I assume that you mean arithmetically Gorenstein, i.e. the cone over the variety is Gorenstein. Then:
$\bullet$ The Veronese variety $\nu_d(\mathbb{P}^n)\subset \mathbb{P}^N$ is always arithmetically Cohen-Macaulay; the extra condition you need is $\omega _{\mathbb{P}^n}\cong \nu_d^*\mathcal{O}_{\mathbb{P}^N}(\ell)$ for some $\ell$, which means that $n+1$ is a multiple of $d$.
$\bullet$ Similarly the Segre variety $s(\mathbb{P}^{m_1}\times \ldots \times \mathbb{P}^{m_k})\subset \mathbb{P}^N$ is ACM; it is AG if and only if $\omega_{\mathbb{P}^{m_1}\times \ldots \times \mathbb{P}^{m_k}} \cong s^*\mathcal{O}_{\mathbb{P}^N}(\ell)$ for some $\ell$, that is, if and only if $m_1=\ldots =m_k\,$.
Edit: Here are some precisions at the request of the OP. By e.g. Migliore's book Introduction to Liaison Theory and Deficiency Modules, pp. 9-11, a smooth projective variety $V\subset \mathbb{P}^N$ is arithmetically Gorenstein if and only if:
1) $H^i(V, \mathcal{O}_V(k))=0$ for $0<i<\dim(V)$ and all $k$;
2) The canonical line bundle $\omega_V$ is induced by $\mathcal{O}_{\mathbb{P}^N}(k)$ for some integer $k$.
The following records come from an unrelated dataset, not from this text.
Relaxed structures: Sr2HfRuO6

In Sr2HfRuO6, a fraction x of the Sr atoms was replaced by Pb. Every composition used one cell of 10 atoms with 2 of these sites, and the atoms and the lattice relaxed.

Pb2HfRuO6 (P4/mmm), spin-polarized, unstable to distortion according to a learned potential, relaxed in PBE (VASP):
{"group": "P4/mmm", "cell": {"a": 5.748, "c": 4.072}, "sites": [["Hf", "1c", 0.5, 0.5, 0], ["O", "1b", 0, 0, 0.5], ["O", "1d", 0.5, 0.5, 0.5], ["O", "4j", 0.2452, 0.2452, 0], ["Pb", "2e", 0, 0.5, 0.5], ["Ru", "1a", 0, 0, 0]]}

Relaxed surfaces of ZrTe3 (C2/m)

Miller indices refer to the conventional cell with roughly a = 14.9 Å, b = 4.0 Å, c = 8.3 Å, beta = 93.9°. A slab's termination, or an adsorbate's site, needn't be the most stable one. Unless it was free, the lattice is the bulk crystal's, which may come from another functional.

A (40-1) slab (24 Te and 8 Zr atoms), relaxed in r2SCAN+D4 with the first 18 atoms held:
32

Condition 1) always holds for a product of projective spaces. When $V=\mathbb{P}^n$ embedded by the Veronese embedding $\nu_d$, one has $\omega _V=\mathcal{O}_{\mathbb{P}^n}(-n-1)$ and $\nu_d^*\mathcal{O}_{\mathbb{P}^N}(k)=\mathcal{O}_{\mathbb{P}^n}(kd)$, hence the condition $d\mid n+1$. If $V=\mathbb{P}^{m_1}\times \ldots \times \mathbb{P}^{m_k}$ embedded by the Segre embedding $s$, $\omega _V= \mathcal{O}_{\mathbb{P}^{m_1}}(-m_1-1)\boxtimes\ldots \boxtimes \mathcal{O}_{\mathbb{P}^{m_k}}(-m_k-1)$ and $s^*\mathcal{O}_{\mathbb{P}^N}(k)=\mathcal{O}_{\mathbb{P}^{m_1}}(k)\boxtimes\ldots \boxtimes \mathcal{O}_{\mathbb{P}^{m_k}}(k)$, hence the condition $m_1=\ldots =m_k$.